**Text**

■ ■ ■

What it comes down to is whether or not you’re willing to take a risk for a short term payout, or if you are willing to wait for your classic staple piece to appreciate. In order to make an educated decision, you will need to do your research. If you aren’t sure what you’re looking for quite yet, we recommend starting here.

Research

One of the first steps in determining whether or not the bag you’re eyeing is a smart investment is to do your research.

  1. Specifications - Research the product until you have as detailed of a breakdown of its specifications as possible, including but not limited to brand, model, size, material, measurements, specific color name, et cetera. The more details you have and the more you know about the bag, the more accurately you can determine its level of desirability. We have covered several popular models as a jumping-off point.

■ ■ ■

**Task goal**
Check the three statements below against the text on researching a bag as an investment. For each one, answer yes if it agrees with the text or no if it does not, and quote the exact words that decide it.
1. Doing your research is among the first steps in working out whether a bag is a smart investment.
2. The specifications to research include the specific color name.
3. Knowing more about the bag makes it harder to determine its level of desirability accurately.

■ ■ ■

Estimates, from a fitted model

Each compound, then its ML-estimated bulk modulus [gigapascals]
TeN2: 23
Re₃Ge₆.₉Pt₀.₁: 180
CeGaIn₅: 60
Na2SbCl3F2: 19
Pr₂AlN: 77
Ba₀.₉₂Fe₄Sn₃.₆Sb₈.₄: 76
LiY(S₂O₅)₂: 24
Gd3Y: 38
BaFe₁.₈₇Co₀.₁₃As₂: 69
Na₂O₃Rb₄: 31
Ti₂.₈₆S₃.₅₉O₀.₄₁: 90
C2GeZr3: 180
KAl₂H₇: 19
ScO2: 200
Mg₃As₂O₈ (Cmce, #64): 90
Au0.22Cr0.78Sm2: 46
Values estimated by a neural network for known or invented materials (not first-principles results)

[ML-r2SCAN+rVV10 with HSE06 band edges] gold(111) in contact with lanthanum scandate (001): n-type Schottky barrier height = 3.3 eV
[ML-r2SCAN] tetragonal LuB₃C (space group P4/mbm, no. 127): orientation-averaged linear expansion coefficient α(300 K) = 6 10⁻⁶/K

{"compound": "orthorhombic Ba₂PtO₅ (100) surface", "space_group": "Pnma", "method": "ML-r2SCAN", "ionisation energy [eV]": 4.36}
{"compound": "tetragonal Ti₂Co₂SnSe (001) surface", "space_group": "P4̄m2", "method": "ML-r2SCAN+rVV10", "ionisation energy [eV]": 3.99}
{"compound": "H29C27BrN2O5", "space_group": "Pm-3m", "system": "(310) surface", "method": "ML-r2SCAN", "ionisation energy [eV]": 5.47}
{"compound": "tetragonal Sr₄MgO₅ (001) surface", "space_group": "I4/m", "method": "ML-r2SCAN", "ionisation energy [eV]": 3.70}
{"compound": "KNa3Al4Se6", "space_group": "C2/m", "system": "(131) surface", "method": "ML-r2SCAN+rVV10", "ionisation energy [eV]": 4.56}
{"compound": "rhombohedral Rb₂LiNp₃O₁₂ (101̄4) surface", "space_group": "R3̄m", "method": "ML-r2SCAN", "ionisation energy [eV]": 6.14}
{"compound": "orthorhombic Ho₃InS₆ (121) surface", "space_group": "Pnnm", "method": "ML-r2SCAN", "remark": "4f levels left out", "ionisation energy [eV]": 5.86}
{"compound": "BeAlRhO4", "space_group": "P4122", "system": "(110) surface", "method": "ML-r2SCAN", "ionisation energy [eV]": 5.35}
{"compound": "orthorhombic As₂O₅ (arsenic pentoxide)", "space_group": "Fdd2", "system": "(100) slab", "method": "ML-r2SCAN", "ionisation energy [eV]": 9.06}
{"compound": "monoclinic Li₂Cu₂O₃ (103) surface", "space_group": "P2/m", "method": "ML-r2SCAN", "ionisation energy [eV]": 4.28}
{"compound": "monoclinic HfGa₂O₅ (011) surface", "space_group": "P2₁/c", "method": "ML-r2SCAN", "ionisation energy [eV]": 7.22}
{"compound": "monoclinic ordered Ga₀.₇₅Al₀.₂₅N (010) surface", "space_group": "Cm", "method": "ML-r2SCAN", "ionisation energy [eV]": 5.87}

Surrogate-model predictions for materials that may not exist.

| Crystal | Symmetry | Method | Elastic stiffness C11 [GPa] |
|---|---|---|---|
| Al3InCu32Ge12 | F-43m | ML-r2SCAN meta-GGA | 194 |
| La6Co3Ni4Ge4 | Cmmm, no. 65 | ML-r2SCAN meta-GGA | 126 |
| V9Te8 | P1, no. 1 | ML-r2SCAN meta-GGA | 75 |
| meridianiite-type MgCrO4·11H2O | - | ML-r2SCAN+rVV10 | 48 |
| Ca8BiN5 | I-4, no. 82 | ML-r2SCAN+rVV10 | 129 |
| Mn2PoTeSe2 | F-43m, no. 216 | ML-r2SCAN meta-GGA | 51 |
| Ni4C2SbS | P-6m2, no. 187 | ML-r2SCAN meta-GGA | 244 |
| Pd3Cu3In2 | Pmmm, no. 47 | ML-r2SCAN meta-GGA | 195 |
| La3Al6Ga2 | Im-3m | ML-r2SCAN meta-GGA | 120 |
| Ba5Sc2Zn6Si2Au5 | Pm, no. 6 | ML-r2SCAN meta-GGA | 76 |
| LaV6Ir2Pd4W5 | Cmmm | ML-r2SCAN meta-GGA | 336 |
| BaCa2Zn2Si2 | R-3m, no. 166 | ML-r2SCAN meta-GGA | 103 |
| Nb2RuPd | R-3m, no. 166 | ML-r2SCAN meta-GGA | 324 |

■ ■ ■

**Result**
1. Yes: "One of the first steps in determining whether or not the bag you’re eyeing is a smart investment is to do your research."
2. Yes: "including but not limited to brand, model, size, material, measurements, specific color name, et cetera"
3. No: "The more details you have and the more you know about the bag, the more accurately you can determine its level of desirability."